DOCUMENT EXCERPT
Great Books for Halloween Part 2

There are so many really good books out here that is it hard to pick just one. As a children's librarian, it is always best to keep an arsenal of books on hand to keep children interested, and entertained for the annual Halloween story time. For parents, educators or avid readers, a full list of Halloween tales is available by contacting me at lvnlibrarian@yahoo.com In the meantime I will be remiss not to mention two more outstanding picture books for the younger crowd and two for the older elementary crowd who want a little more "scary in their holiday.
Frankie Stein by Lola M. Schaefer is a great book about a little monster of a boy who has to find his place in his very scary Frankenstein family. His parents don't think he looks like them, his hair is the wrong color. His skin is not the right shade of green either. Actually it is quite soft and peachy. And walking like them, well that seems to be a bit of a problem too. So little Frankie decides he will find his own way of being scary. Children will love to find out how he accomplishes this task.
The Old Lady Who Was Not Afraid Of Anything by Linda Williams is a delightful story of a woman on her way home being followed by shoes, pants, shirts, top hat, gloves and a scary pumpkin face. By the end of the story, the readers find out that the Old Lady is not only fearless, but also a very clever lady. Pick up the book to find out how she uses her wits.
Now, on to the books for the Older Children. The first selection and perhaps the best book about Halloween is The Halloween Tree by Ray Bradbury. This book weaves the many traditions and historical facts about the holiday into one fantastic trip for eight little boys who want to save their best pal, Pip. The children travel through Ancient Egypt, the Roman Empire, Scotland, England, Latin America and home again in a journey that is literally life changing. There is a small part of the book where the children make a deal "with the devil" to save their friend, Pip. Was the deal worth it? Or was it too late for Pip? Only way to find out is to pick up the book. It is a fun ride!

TASK SET
1) According to the article on Halloween books, who wrote The Halloween Tree?
2) Decide whether each statement agrees with the article on Halloween books, answering yes or no and quoting the words that settle it. (a) Frankie's skin is soft and peachy. (b) The woman in the Linda Williams story is on her way home when she is followed. (c) In The Halloween Tree, six little boys want to save Pip.

RECORDS SHOWN
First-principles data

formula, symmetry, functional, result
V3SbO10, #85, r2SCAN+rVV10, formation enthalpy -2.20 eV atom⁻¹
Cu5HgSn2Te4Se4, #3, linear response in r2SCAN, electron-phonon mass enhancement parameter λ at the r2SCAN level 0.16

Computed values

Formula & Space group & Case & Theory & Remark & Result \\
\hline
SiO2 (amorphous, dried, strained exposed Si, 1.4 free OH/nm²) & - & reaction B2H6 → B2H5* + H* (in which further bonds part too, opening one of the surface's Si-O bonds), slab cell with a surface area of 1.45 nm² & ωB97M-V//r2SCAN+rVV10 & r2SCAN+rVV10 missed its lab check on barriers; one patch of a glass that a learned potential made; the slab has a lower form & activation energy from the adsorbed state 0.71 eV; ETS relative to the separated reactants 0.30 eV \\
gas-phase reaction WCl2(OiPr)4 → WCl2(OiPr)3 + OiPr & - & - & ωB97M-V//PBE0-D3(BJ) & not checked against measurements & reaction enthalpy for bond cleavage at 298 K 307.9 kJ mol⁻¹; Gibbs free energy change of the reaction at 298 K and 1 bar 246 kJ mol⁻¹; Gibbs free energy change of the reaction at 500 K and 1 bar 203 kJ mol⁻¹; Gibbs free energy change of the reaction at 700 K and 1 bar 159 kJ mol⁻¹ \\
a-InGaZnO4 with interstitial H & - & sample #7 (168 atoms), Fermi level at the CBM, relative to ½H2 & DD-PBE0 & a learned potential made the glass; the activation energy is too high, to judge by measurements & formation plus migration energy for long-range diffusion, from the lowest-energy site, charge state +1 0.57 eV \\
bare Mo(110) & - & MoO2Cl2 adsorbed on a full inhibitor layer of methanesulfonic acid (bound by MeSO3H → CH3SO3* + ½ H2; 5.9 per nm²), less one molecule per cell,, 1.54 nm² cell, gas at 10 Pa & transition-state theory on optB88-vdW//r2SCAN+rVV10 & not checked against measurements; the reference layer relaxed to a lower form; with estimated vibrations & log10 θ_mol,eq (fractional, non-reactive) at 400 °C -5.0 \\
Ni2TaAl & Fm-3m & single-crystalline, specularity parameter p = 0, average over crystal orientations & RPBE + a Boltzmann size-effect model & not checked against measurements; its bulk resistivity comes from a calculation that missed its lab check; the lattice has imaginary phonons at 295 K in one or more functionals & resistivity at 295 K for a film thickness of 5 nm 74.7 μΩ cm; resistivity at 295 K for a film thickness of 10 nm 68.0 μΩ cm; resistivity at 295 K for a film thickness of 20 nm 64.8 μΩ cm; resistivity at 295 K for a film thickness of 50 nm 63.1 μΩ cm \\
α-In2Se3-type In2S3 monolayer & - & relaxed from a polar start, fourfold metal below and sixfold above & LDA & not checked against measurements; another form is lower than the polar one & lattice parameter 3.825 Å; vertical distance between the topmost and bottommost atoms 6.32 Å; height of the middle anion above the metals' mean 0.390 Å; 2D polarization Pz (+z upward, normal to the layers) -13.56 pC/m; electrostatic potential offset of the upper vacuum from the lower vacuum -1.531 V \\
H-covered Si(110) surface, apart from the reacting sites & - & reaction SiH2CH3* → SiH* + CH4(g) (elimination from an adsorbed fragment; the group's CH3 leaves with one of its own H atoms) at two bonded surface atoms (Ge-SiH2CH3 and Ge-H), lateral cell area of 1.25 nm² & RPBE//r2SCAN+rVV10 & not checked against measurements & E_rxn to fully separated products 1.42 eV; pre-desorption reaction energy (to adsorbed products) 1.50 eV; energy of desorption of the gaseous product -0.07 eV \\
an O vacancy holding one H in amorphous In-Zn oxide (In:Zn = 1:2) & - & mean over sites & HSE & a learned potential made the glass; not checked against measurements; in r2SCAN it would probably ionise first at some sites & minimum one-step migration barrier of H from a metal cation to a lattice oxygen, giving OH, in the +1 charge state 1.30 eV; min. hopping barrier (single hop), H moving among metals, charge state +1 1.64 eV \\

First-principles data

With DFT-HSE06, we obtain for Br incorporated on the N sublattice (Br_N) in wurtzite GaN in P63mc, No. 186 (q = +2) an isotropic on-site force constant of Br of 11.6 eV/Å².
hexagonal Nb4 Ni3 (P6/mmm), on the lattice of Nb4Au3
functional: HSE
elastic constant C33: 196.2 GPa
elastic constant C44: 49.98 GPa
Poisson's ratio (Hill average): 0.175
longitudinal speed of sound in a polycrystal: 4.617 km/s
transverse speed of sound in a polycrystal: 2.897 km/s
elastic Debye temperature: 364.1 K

SOLVED TASKS
1) Ray Bradbury

2)
(a) Yes: "Actually it is quite soft and peachy."
(b) Yes: "a woman on her way home being followed by shoes, pants, shirts, top hat, gloves and a scary pumpkin face"
(c) No: "eight little boys who want to save their best pal, Pip"